[antlr-interest] Lex Matching Issues

Mon Jul 19 09:19:34 PDT 2010

Greetings!
On Mon, 2010-07-19 at 09:52 -0600, Cid Dennis wrote:
> So I am new to ANTLR and have created a grammar but found a strange issue.  Because of the structure of the language I am parsing there can be tokens that match reserved works as variables but only when they are in a sub rule that does not use the reserved word.
> 
> In the example below "ruleset" is seen by the parser in two different ways.  The first is for the 'ruleset' token and the second is as a VAR token.  The problem is when the parser sees the second ruleset it is thinking the token is the "ruleset" token not the "VAR" token so it returns Mismatch token exception.  
> 
> How can I make it so that I can do this kind of parsing.   One work around I came up with was to change 'ruleset' in the grammar to be a VAR  but then it is not easy to see what the grammar looks like.  
> 
> In the end I do not care what the token is considered(VAR or 'ruleset') as long as the parser does the right thing and can parse the "assignment" if 'ruleset' is used on the left hand side of the assignment.   
> 
> 
> Simple Example Input:
> 
> ruleset joe {
> 	rule myrulename is active {
> 		ruleset = "test";
> 	}	
> }
> 
> Simple Grammer:
> 
> grammar test;
> options {
>   output=AST;
> }
> 
> ID  :	('a'..'z'|'A'..'Z'|'_') ('a'..'z'|'A'..'Z'|'_')*
>     ;
> 
> COMMENT
>     :   '//' ~('\n'|'\r')* '\r'? '\n' {$channel=HIDDEN;}
>     |   '/*' ( options {greedy=false;} : . )* '*/' {$channel=HIDDEN;}
>     ;
> 
> WS  :   ( ' '
>         | '\t'
>         | '\r'
>         | '\n'
>         ) {$channel=HIDDEN;}
>     ;
> 
> STRING
>     :  '"' ( ESC_SEQ | ~('\\'|'"') )* '"'
>     ;
> 
> fragment
> EXPONENT : ('e'|'E') ('+'|'-')? ('0'..'9')+ ;
> 
> fragment
> HEX_DIGIT : ('0'..'9'|'a'..'f'|'A'..'F') ;
> 
> fragment
> ESC_SEQ
>     :   '\\' ('b'|'t'|'n'|'f'|'r'|'\"'|'\''|'\\')
>     |   UNICODE_ESC
>     |   OCTAL_ESC
>     ;
> 
> fragment
> OCTAL_ESC
>     :   '\\' ('0'..'3') ('0'..'7') ('0'..'7')
>     |   '\\' ('0'..'7') ('0'..'7')
>     |   '\\' ('0'..'7')
>     ;
> 
> fragment
> UNICODE_ESC
>     :   '\\' 'u' HEX_DIGIT HEX_DIGIT HEX_DIGIT HEX_DIGIT
>     ;
>     
>     
> ruleset :	
> 	'ruleset' ID '{' rule* '}'
> 	;
> 	
> rule 	:
> 	'rule' ID 'is' ('active'|'inactive'|'test') '{' assignment* '}'
> 	;
> 
> 
> assignment :  
> 	ID '=' STRING ';'
> 	;
> 
> 	
> 

This is a fairly frequently asked question. Please try to search the
mail archives and/or the wiki at antlr.org.

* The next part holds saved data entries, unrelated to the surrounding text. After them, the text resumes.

Simulation summary

formula & space group & functional & result \\
\hline
UCe$_{2}$S$_{5}$ & No. 62 & r²SCAN & distance to the convex hull 0.0 meV per atom; E$_{coh}$ 5.76 eV per atom; density 6.10 g/cm^3; SOC-corrected formation energy -2.248 eV per atom \\
Mg$_3$ZrAg$_4$ & No. 123 & r²SCAN & volume magnetization μ$_{0M}$ 0.061 T; P(E$_F$) 1 % \\
DyPtIn & P-62m & r²SCAN & Fermi-level density of states g(E$_F$) in the presence of SOC 0.74 per eV per atom \\
Y$_4$Rh$_9$Si$_5$ & No. 166 & r²SCAN & unscreened Drude plasma energy 3.29 eV; smallest principal Drude plasma energy ħω_p 2.31 eV; lowest plasmon energy ħω_pl 18.63 eV; plasmonic quality factor −ε$_1$/ε$_2$ at 633 nm 0.11; total solar absorptance of an opaque surface 39 %; visible light transmission (VLT) through a 10 nm film 24 % \\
crystal, space group, functional, remark, highest phonon wavenumber at q = 0 (without LO–TO splitting) [cm⁻¹]
CaIn2SnBi2, Pmc21, DFT (r2SCAN), without LO-TO splitting, 185
intermetallic Mg2AuSn, P4/mmm, PET-OMat-S (machine-learned potential), without LO-TO splitting, 220
La3PSe2, C2/m, DFT (PBEsol), without LO-TO splitting, 263
SSeTl4, C2/m, PET-OMat-S (machine-learned potential), without LO-TO splitting, 165
intermetallic Pt2CuAl, I4/mmm, DFT (PBEsol), without LO-TO splitting, 289
Sc3BiTe2 (scandium bismuth telluride), Immm, PET-OMat-S (machine-learned potential), without LO-TO splitting, 201
Ca2CrO6Sb, P21/c, MACE-MPA-0 (machine-learned potential), without LO-TO splitting, 718
La3In2Ge (lanthanum indium germanide), P-3m1, PET-MAD-S 1.6 (machine-learned potential), without LO-TO splitting, 136
V4Ni2P3, Amm2, DFT (PBEsol), without LO-TO splitting, 457
CCaNNi, P4/nmm, MACE-MPA-0 (machine-learned potential), without LO-TO splitting, 1327
intermetallic BaCu2Al, P63/mmc, PET-OMat-S (machine-learned potential), without LO-TO splitting, 296
CoGeNiSi, Pmm2, PET-OMat-S (machine-learned potential), doubtful: it relaxed to a cell whose proportions differ from the given one's by over 8%; without LO-TO splitting, 342
MgPbSnSe3 (magnesium lead tin selenide), P3m1, DFT (PBEsol), without LO-TO splitting, 226
intermetallic NiAgCu2In2, P3m1, DFT (PBEsol), without LO-TO splitting, 199
AlC2Nb4Si, P-6m2, MACE-MPA-0 (machine-learned potential), without LO-TO splitting, 509
Pt3Al2, P63/mmc, PET-OMat-S (machine-learned potential), without LO-TO splitting, 423
La2Cu3Ga6, P-62m, PET-OMat-S (machine-learned potential), without LO-TO splitting, 226
intermetallic Ca3PtGa3Sn2, P-62m, DFT (PBEsol), without LO-TO splitting, 221
Pd2AuIn2, P4/mbm, MACE-MPA-0 (machine-learned potential), without LO-TO splitting, 185
Ca2BiS (calcium bismuth sulfide), R-3m, DFT (PBEsol), without LO-TO splitting, 240
Re2SSe3, P-1, rVV10, without LO-TO splitting, 413
TlCl2Br, Cm, PET-OMat-S+D3(BJ) (machine-learned potential), without LO-TO splitting, 230
KGaSe2 (potassium gallium selenide), C2/c, DFT (PBEsol), without LO-TO splitting, 280
Sr3Al2O6, I4/mmm, rigid-ion Morse (force field), without LO-TO splitting, 746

Calculated properties

formula; space group; system; theory; remark; result; expt.
CS3Zn; R-3c, rhombohedral; -; MACE-MPA-0+D3(BJ) (machine-learned potential); -; bulk modulus 69 GPa; -
C4Hf2NbTa; P4/mmm, tetragonal; -; GGA-PBEsol; -; bulk modulus 291 GPa; -
cubic BaCl2; -; at 6 GPa; GGA-PBEsol; -; hole mass (harmonic mean over directions) 0.961 m_e; -
rock-salt CTi; Fm-3m, cubic; at 6 GPa; GGA-PBEsol; -; bulk modulus 292 GPa; CTi (cubic, Fm-3m) at ambient pressure: bulk modulus 242 GPa (polycrystal, 293 K)
TiCuAl; I4mm; -; r²SCAN; -; bulk modulus 134 GPa; -
YScP2O8; I-4m2; -; LDA; -; electron effective mass 2.75 electron masses; -
Li5Zn2; R-3m; on the lattice of Li5Sn2; GGA-PBEsol; -; "mean distance to the nearest neighbour 2.748 Å; mean distance from the Zn site to its 14 nearest neighbours 3.017 Å"; -
BaCa3S4; Pm-3m, cubic; -; GGA-PBE; -; formation energy -2.05 eV per atom; -
α-Sc; -; -; PET-OMAD-S (machine-learned potential); -; bulk modulus 48 GPa; bulk modulus 56.7 GPa (α, hcp, 300 K)
HfN4Nb2W; P-6m2, hexagonal; -; GGA-PBE; -; density of states within about 0.2 eV of the Fermi level 0.362 states/eV per atom; -
Li2NaP; Fm-3m, cubic; -; r²SCAN; -; computed band gap 1.94 eV; -
B1 CsF; -; -; PET-OMAD-S (machine-learned potential); without LO-TO splitting; highest zone-center phonon 112 cm⁻¹; CsF (Fm-3m): highest zone-centre phonon 127 cm⁻¹ (film, far-infrared transmission)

One of the usual solutions, I believe, is to create a parser rule that
accepts your ID along with the keywords that are appropriate. So your
assignment rule would become something like (untested):

assignment : lhs '=' STRING ';' ;
lhs : ID | 'ruleset' /* other keyword alternatives go here */ ;

a down-side to this approach is that one has to be very careful to not
introduce ambiguities. probably by having a different parser rule for
each context - can get large and ugly...

another solution is to not have any keywords in the lexer but use parser
predicates to identify the keywords. I do not usually use predicates, so
I do not remember the specific meta-syntax, but it would be something
like:

ruleset : {$LA(1).text == "ruleset"}?=>ID ;
// and replace all 'ruleset' to refer to the ruleset rule instead

hope this helps...
   -jbb